Exercise description: Go through the listing and copy each line that has the string "VASP" in it.

___ Dataset extract

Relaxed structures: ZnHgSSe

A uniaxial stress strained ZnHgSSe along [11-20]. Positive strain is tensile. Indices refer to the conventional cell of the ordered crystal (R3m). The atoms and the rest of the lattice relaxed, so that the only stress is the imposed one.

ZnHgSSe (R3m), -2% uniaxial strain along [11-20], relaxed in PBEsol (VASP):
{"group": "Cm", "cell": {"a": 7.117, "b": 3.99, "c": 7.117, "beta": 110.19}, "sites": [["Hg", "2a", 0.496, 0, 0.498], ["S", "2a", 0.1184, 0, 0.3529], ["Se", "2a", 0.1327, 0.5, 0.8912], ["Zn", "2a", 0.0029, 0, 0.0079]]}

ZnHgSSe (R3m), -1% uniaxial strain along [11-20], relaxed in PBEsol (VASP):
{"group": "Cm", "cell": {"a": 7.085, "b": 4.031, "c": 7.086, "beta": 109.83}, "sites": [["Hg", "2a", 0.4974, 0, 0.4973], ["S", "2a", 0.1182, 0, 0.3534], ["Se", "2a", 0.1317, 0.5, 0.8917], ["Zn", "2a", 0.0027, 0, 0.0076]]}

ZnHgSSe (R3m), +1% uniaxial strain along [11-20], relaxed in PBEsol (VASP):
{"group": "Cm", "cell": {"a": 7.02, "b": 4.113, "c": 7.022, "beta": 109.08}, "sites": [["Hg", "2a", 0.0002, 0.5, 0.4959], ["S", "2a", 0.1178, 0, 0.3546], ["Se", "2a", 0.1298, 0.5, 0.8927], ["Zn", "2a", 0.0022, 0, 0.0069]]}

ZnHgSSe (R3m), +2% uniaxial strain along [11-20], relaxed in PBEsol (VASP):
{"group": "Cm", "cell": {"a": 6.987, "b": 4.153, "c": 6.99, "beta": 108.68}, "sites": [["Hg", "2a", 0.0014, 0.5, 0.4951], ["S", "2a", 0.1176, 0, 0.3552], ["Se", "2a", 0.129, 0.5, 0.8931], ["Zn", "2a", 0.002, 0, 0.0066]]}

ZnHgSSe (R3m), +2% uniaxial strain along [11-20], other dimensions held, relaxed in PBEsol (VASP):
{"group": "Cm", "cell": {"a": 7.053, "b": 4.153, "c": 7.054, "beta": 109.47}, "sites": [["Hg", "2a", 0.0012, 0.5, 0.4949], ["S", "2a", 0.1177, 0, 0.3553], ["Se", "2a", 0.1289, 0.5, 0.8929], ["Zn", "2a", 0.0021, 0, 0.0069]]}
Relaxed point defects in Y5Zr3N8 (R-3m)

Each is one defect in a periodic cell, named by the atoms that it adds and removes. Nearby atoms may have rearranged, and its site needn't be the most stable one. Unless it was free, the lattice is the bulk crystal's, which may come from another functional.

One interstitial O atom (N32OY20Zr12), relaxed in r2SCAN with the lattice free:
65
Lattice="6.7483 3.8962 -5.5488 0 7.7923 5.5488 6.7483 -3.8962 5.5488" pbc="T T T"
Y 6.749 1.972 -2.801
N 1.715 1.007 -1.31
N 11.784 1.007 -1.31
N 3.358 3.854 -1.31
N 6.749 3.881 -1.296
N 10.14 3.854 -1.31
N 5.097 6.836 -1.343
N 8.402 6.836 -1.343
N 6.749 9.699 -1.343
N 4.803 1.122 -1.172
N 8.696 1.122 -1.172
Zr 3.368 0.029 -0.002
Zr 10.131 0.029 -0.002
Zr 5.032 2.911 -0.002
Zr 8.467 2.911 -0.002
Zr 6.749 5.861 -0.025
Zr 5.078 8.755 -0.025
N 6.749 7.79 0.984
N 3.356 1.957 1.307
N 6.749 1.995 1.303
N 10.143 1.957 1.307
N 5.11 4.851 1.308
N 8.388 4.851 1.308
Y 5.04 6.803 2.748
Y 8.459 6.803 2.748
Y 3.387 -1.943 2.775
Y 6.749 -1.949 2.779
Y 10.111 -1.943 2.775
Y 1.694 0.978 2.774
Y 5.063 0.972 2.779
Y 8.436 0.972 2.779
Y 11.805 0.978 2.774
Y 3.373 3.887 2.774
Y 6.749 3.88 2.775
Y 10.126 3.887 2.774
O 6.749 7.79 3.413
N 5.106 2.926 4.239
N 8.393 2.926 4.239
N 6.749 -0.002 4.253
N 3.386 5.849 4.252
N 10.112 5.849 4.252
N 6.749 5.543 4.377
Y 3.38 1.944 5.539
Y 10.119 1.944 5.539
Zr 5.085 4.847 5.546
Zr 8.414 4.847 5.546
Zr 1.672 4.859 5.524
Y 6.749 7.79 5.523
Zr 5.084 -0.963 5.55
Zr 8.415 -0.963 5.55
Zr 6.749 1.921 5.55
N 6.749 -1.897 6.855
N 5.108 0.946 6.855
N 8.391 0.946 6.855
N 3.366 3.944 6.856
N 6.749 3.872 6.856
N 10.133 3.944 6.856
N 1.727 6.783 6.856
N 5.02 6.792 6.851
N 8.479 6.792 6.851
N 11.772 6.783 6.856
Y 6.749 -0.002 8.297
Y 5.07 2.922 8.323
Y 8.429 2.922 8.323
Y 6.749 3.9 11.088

______

Reply:
ZnHgSSe (R3m), -2% uniaxial strain along [11-20], relaxed in PBEsol (VASP):
ZnHgSSe (R3m), -1% uniaxial strain along [11-20], relaxed in PBEsol (VASP):
ZnHgSSe (R3m), +1% uniaxial strain along [11-20], relaxed in PBEsol (VASP):
ZnHgSSe (R3m), +2% uniaxial strain along [11-20], relaxed in PBEsol (VASP):
ZnHgSSe (R3m), +2% uniaxial strain along [11-20], other dimensions held, relaxed in PBEsol (VASP):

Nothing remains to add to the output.